## Assignment
All lines with the word "fitted" must be pulled from the entries below.

## Material provided

Simulation summary

Cu2 In1 O4 Sc1 in C2/m, no. 12 by evGW0@r2SCAN → computed smallest direct gap 2.736 eV
As1 Mg4 N6 P1 in Cm, no. 8 by RS-DDH → computed smallest direct gap 5.662 eV
Cd1 Cs2 Te2 in Ibam, no. 72 by HSE06 → computed smallest direct gap 2.755 eV
CaZrN2 in R-3m, +0.5% biaxial strain in the (0001) plane by HSE06 → computed smallest direct gap 2.179 eV
Mg3 O4 Zn1 in Cmmm, no. 65, +3.6% (001) biaxial strain, out-of-plane dimension fixed by SCAN0 → computed smallest direct gap 5.916 eV
anatase hafnium oxide in I41/amd, no. 141 by LDA → computed smallest direct gap 4.500 eV [experimental value: HfO2 (monoclinic, P21/c): smallest direct gap 5.61 eV (powder, 300 K, diffuse reflectance)]
Rb4HgP2 in R-3m by BEEF-vdW → computed smallest direct gap 0.782 eV
F3 I1 Zn2 in Cm, no. 8 by DD-RSH-CAM → computed smallest direct gap 6.515 eV
K2SnBrI3 in Immm by HSE06 → computed smallest direct gap 1.239 eV
beta-aluminum titanate by B3LYP → computed smallest direct gap 5.267 eV
Cd1 Hg2 Te3 in I-4m2, no. 119 by HSE06 → computed smallest direct gap 0.374 eV
calcium fluoride in Fm-3m, no. 225, uniaxial strain ε = +0.75% along [110] by CAM-B3LYP → computed smallest direct gap 12.86 eV [experimental value: unstrained CaF2 (Fm-3m): smallest direct gap 12.1 eV (far-UV reflectance)]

Simulation summary

revPBE predicts that Ruddlesden-Popper Mn2O7Sr3 has an E_f of -2.37 eV atom⁻¹.
LDA predicts that La3O6Sc (space group P3m1, trigonal) has an E_f of -3.73 eV atom⁻¹.
GGA-PBEsol gives ordered SrZr0.5Ti0.5O3 (space group P4mm, tetragonal) an E_f of -3.30 eV atom⁻¹.
r²SCAN gives ordered Sn0.5Ge0.5O2 (space group P-421m, tetragonal) (remark: doubtful: it includes the strain energy of another functional's geometry) an E_f of -1.83 eV atom⁻¹.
Computed values

According to PBEsol, with the gap widened to HSE06's, Mg2ZnP2 (space group P3m1) has an electronic permittivity with the gap widened to HSE06's of 9.8 and a static permittivity with the gap widened to HSE06's of 25.6.
At the DFT-r2SCAN level, Sr2TbRuO6 (space group P21/c) shows an energy of formation of -2.73 eV per atom.
At the G0W0 from r2SCAN level, KSrN4 (space group C2/m) shows a narrowing of the bands at the Fermi level by G0W0 from r2SCAN of 8 %, an occupied bandwidth by G0W0 from r2SCAN of 1.67 eV and a quasiparticle weight Z at the Fermi level by G0W0 from r2SCAN of 0.517.
According to r2SCAN+rVV10, the (1 0 -1) surface plane of HgIn4Te3 (space group C2/m) has a surface energy of 0.35 J/m².
According to r2SCAN's bands fitted to HSE06's (with spin-orbit coupling), Tl2GeSe3 (space group P-1) has a band gap of the bands used, in HSE06 with spin-orbit coupling of 1.54 eV.
According to a thermal average over PBEsol's bands (fitted to HSE06's), Cs2AgAlCl6 (space group Fm-3m) (carriers: both) has an electrons' conductivity mass on HSE06's bands of 0.344 mₑ.
According to perturbation theory (r2SCAN), Zn5In2Te8 (space group C2) (temperature: 900, bands: hse06, carriers: electrons, doping: 19) has an electronic permittivity, as AMSET was given it of 8.5.
At the a photodiode's simulation (drift-diffusion, with HSE06's gap and AMSET on r2SCAN's bands) level, cubic perovskite barium zirconium oxide shows a bandwidth-efficiency product of 0.00 GHz and a quantum efficiency at 266 nm of 0.00 %.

| crystal | space group | system | method | electronic density of states D(EF) per atom of the conducting material [states/(eV atom)] |
|---|---|---|---|---|
| NiAl | Pm-3m | free-standing 0.74 nm thick (111) film, 9 atomic layers, both faces Al-terminated, with 7.1 F atoms/nm² adsorbed in an ordered layer on the top face | r2SCAN meta-GGA | 0.506 |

r2SCAN with spin–orbit coupling gives AgAs2KSi (space group Cmme, #67) a spin-orbit-induced spin splitting in the valence band of 0.00 meV, a valence-band linear Rashba/Dresselhaus spin-splitting coefficient of 0.00 eV Å, a CB spin splitting of 0.00 meV and a CB spin-splitting coefficient α of 0.00 eV Å.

First-principles data

CdHg3Te4 [P-43m] / DFT (PBEsol) / highest zone-centre vibration of the computed cell: 154.6 cm⁻¹ / energy of mixing from HgTe and CdTe in the F-43m structure: 3.880 meV/atom
WMoO5 [Amm2], (010) surface, 7.5 Å film / r2SCAN meta-GGA / work function: 4.17 eV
DFT results

- Nb4GaGe (space group P4/mcc): r2SCAN+SOC density of states within about 0.4 eV of the Fermi energy 0.650 states/eV per atom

Formula & Symmetry & System & measured & Theory & Remark & Result \\
\hline
LaLuO$_3$ & R-3c & - & - & PBEsol & - & energy of formation -3.53 eV/atom \\
Al$_2$AsSb & Pmn2$_1$ & fixed Ga$_2$AsSb cell & - & r2SCAN & - & lowest optical phonon at the zone centre (negative if imaginary) 65.12 cm⁻¹ \\
MgNiFe4O8 & F-43m & - & - & PBEsol & - & density 5.513 g/cm³; mean distance to the nearest neighbour 1.915 Å; lattice constant a 8.059 Å; mean distance from the Fe site to its 6 nearest neighbours 1.918 Å \\
Cs$_2$Sn$_4$Cl$_5$Br$_5$ & Cm & - & - & PBEsol & - & theoretical smallest direct gap 2.990 eV \\
Cs$_3$FBr$_2$ & P-6m2 & - & - & PET-MAD-S 1.6 (machine-learned potential) & without LO-TO splitting & top optical phonon 156 cm-1 \\
ZrTiSe4 & I-4m2 & - & ZrTiSe4 (P2/m): volume 23.13 Å³/atom (diffraction) & LDA & - & volume 23.1 Å³/atom \\
rhombohedral GeTe & - & 4.5 GPa & GeTe (R3m) at ambient pressure: highest zone-centre phonon 123 cm⁻¹ (Raman) & SevenNet-l3i5 (machine-learned potential) & without LO-TO splitting & top optical phonon 47 cm-1 \\
BaTiO3 & Amm2 & +1% biaxial strain in the (010) plane & - & PBEsol & - & energy relative to the unstrained cell 2.290 meV/atom; mean in-plane stress, positive in tension 3.080 GPa \\
PbSnO3 & P4mm & - & PbSnO3 (Fd-3m): band gap 2.8 eV (powder, UV-vis diffuse reflectance) & GW (G0W0 from PBEsol) & - & theoretical band gap 2.64 eV \\
Co$_3$SSe$_2$ & P4/nmm & - & - & rev-vdW-DF2 & - & volume 16.8 Å³/atom \\
CeVO$_3$ & Pm-3m & - & - & TPSS & - & theoretical band gap 0.00 eV \\
InGaN2 & P-4m2 & - & - & SevenNet-0 (machine-learned potential) & - & volume 13.8 Å³/atom \\
InNbO$_4$ & P-4m2 & - & - & PBEsol & - & energy of formation -2.25 eV/atom \\
Ca$_3$Ag$_3$PAs$_2$ & P-6 & (0001) in-plane biaxial strain of +2.4% & - & r²SCAN+D3(BJ)-ATM & - & energy relative to the unstrained cell 9.361 meV/atom; mean in-plane stress, positive in tension 2.950 GPa \\
CuAu-ordered AlGaN2 & P-4m2 & - & - & PBE & - & lowest optical phonon at the zone centre (negative if imaginary) 249.9 cm⁻¹ \\
alpha-CsSO$_2$F & - & biaxially strained by -3% in the (001) plane, cell otherwise fixed & - & PBE0@PBE & - & theoretical smallest direct gap 7.003 eV \\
Within HISS, B1 Co1 [P6_3/mmc, no. 194] (at the lattice parameters of PtB) is found to have a magnetic moment per atom of 1.02 μ_B/atom.
Hf2Mn3Ir [R-3m] (-1% biaxial strain in the (11-20) plane) was studied in optPBE-vdW (remark: not the ground state), where its magnetic moment per atom equals 0.73 μ_B/atom.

Ti$_2$N$_2$S (space group Cmc2$_1$), +2% uniaxial strain along [001], other dimensions held by r2SCAN -> strain energy 2.235 meV/atom, uniaxial stress σ (positive in tension) 2.006 GPa
Sb$_2$O$_2$Se (space group Immm), at 0.5 GPa by r2SCAN -> unit-cell parameter a 3.828 angstrom, b-axis lattice constant 4.131 angstrom, cell length c 13.03 angstrom, crystallographic density D$_x$ 5.714 g/cm³, nearest-neighbor distance averaged over all atoms 2.370 angstrom, minimum distance from Se to its nearest neighbors 2.865 angstrom
L12 PdCu$_3$ by HSE06 -> calculated band-gap energy 0.00 eV; vs measured: PdCu3 (Fm-3m): band gap = 0 eV (a metal, no gap)
NbW$_6$ (space group C2/m) by LAK -> D(E) averaged from about 0.2 eV below to about 0.2 eV above E$_F$ 0.329 states/eV per atom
Calculated properties

According to B3LYP-D4/C-PCM, the aqueous cleavage of the Hf-O bond of Hf(OH)3-OZr(OH)3 (a cluster model of doped or mixed HfO2) by HCl (3 further explicit waters, etchant at 1 mol/L, its parts already together, a path on which the metal first binds the new group) (remark: this method missed its lab check; the metal has fewer neighbors than in many solids, so may react far more easily than its film; the metal may hold too few waters; ωB97M-V's barriers on metals are below measured ones; forms with a further bridge, which can be much lower, were left out) has a Gibbs energy rise at 25 °C (between the two points that set ωB97M-V's barrier) of 59.2 kJ/mol.
At the B3LYP-D4/C-PCM level, the aqueous cleavage of the Ge-Si bond of Ge(OSiH3)2(SiH3)-SiH3 (a cluster model of SiGe under its native oxide) by HF (3 further explicit waters, etchant at 1 mol/L, associative path) (remark: this method missed its lab check; ωB97M-V's barriers for Ge and SiGe are far above those from measured etch rates) shows a Gibbs energy rise at 25 °C (between the two points that set ωB97M-V's barrier) of 171.9 kJ/mol.
At the B3LYP-D4/C-PCM level, the aqueous cleavage of the B-O bond of [B(OH)2F-OSiH3]⁻ (a cluster model of borosilicate glass) by water (3 further explicit waters, in pure water, dissociative path) (remark: this method missed its lab check) shows a Gibbs energy rise at 25 °C (between the two points that set ωB97M-V's barrier) of 54.3 kJ/mol.
According to B3LYP-D4/C-PCM, Si–O bond cleavage in Si(OH)3-OSiH3 (a cluster model of SiO2) by H3PO4 in aqueous solution (3 further explicit waters, etchant at 1 mol/L, associative path) (remark: this method missed its lab check) has a Gibbs energy rise at 25 °C (between the two points that set ωB97M-V's barrier) of 71.1 kJ/mol.
At the B3LYP-D4/C-PCM level, the aqueous reaction of Cl2 with GeH2(GeH3)-GeH3 (a model cluster for germanium) that oxidizes the Ge–Ge bond (3 further explicit waters, etchant at 1 mol/L, one-step oxidation) (remark: this method missed its lab check; ωB97M-V's barriers for Ge and SiGe are far above those from measured etch rates) shows a Gibbs energy rise at 25 °C (between the two points that set ωB97M-V's barrier) of 74.1 kJ/mol.
At the B3LYP-D4/C-PCM level, aq. H2O2 oxidation of GaCl2(H2O)-NH2 (Ga-N bond, GaN cluster model) (3 further explicit waters, etchant at 1 mol/L, multistep oxidation) (remark: this method missed its lab check; the metal has fewer neighbors than in many solids, so may react far more easily than its film; the metal may hold too few waters; ωB97M-V's barriers on metals are below measured ones) shows a Gibbs energy rise at 25 °C (between the two points that set ωB97M-V's barrier) of 147.2 kJ/mol.
At the B3LYP-D4/C-PCM level, the aqueous cleavage of the Si-Si bond of Si(SiH3)(PH2)(OH)-SiH3 (a cluster model of silicon with phosphorus) by HF2⁻ (3 further explicit waters, etchant at 1 mol/L, associative path) (remark: this method missed its lab check) shows a Gibbs energy rise at 25 °C (between the two points that set ωB97M-V's barrier) of 97.1 kJ/mol.
At the B3LYP-D4/C-PCM level, the aqueous oxidation of the Si-Si bond of SiH2-SiH2 in the ring SiH2(SiH2)4 (a cluster model of amorphous silicon) by HO2⁻ (3 further explicit waters, etchant at 1 mol/L, multistep oxidation) (remark: this method missed its lab check) shows a Gibbs energy rise at 25 °C (between the two points that set ωB97M-V's barrier) of 55.5 kJ/mol.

## Solved problem
According to r2SCAN's bands fitted to HSE06's (with spin-orbit coupling), Tl2GeSe3 (space group P-1) has a band gap of the bands used, in HSE06 with spin-orbit coupling of 1.54 eV.
According to a thermal average over PBEsol's bands (fitted to HSE06's), Cs2AgAlCl6 (space group Fm-3m) (carriers: both) has an electrons' conductivity mass on HSE06's bands of 0.344 mₑ.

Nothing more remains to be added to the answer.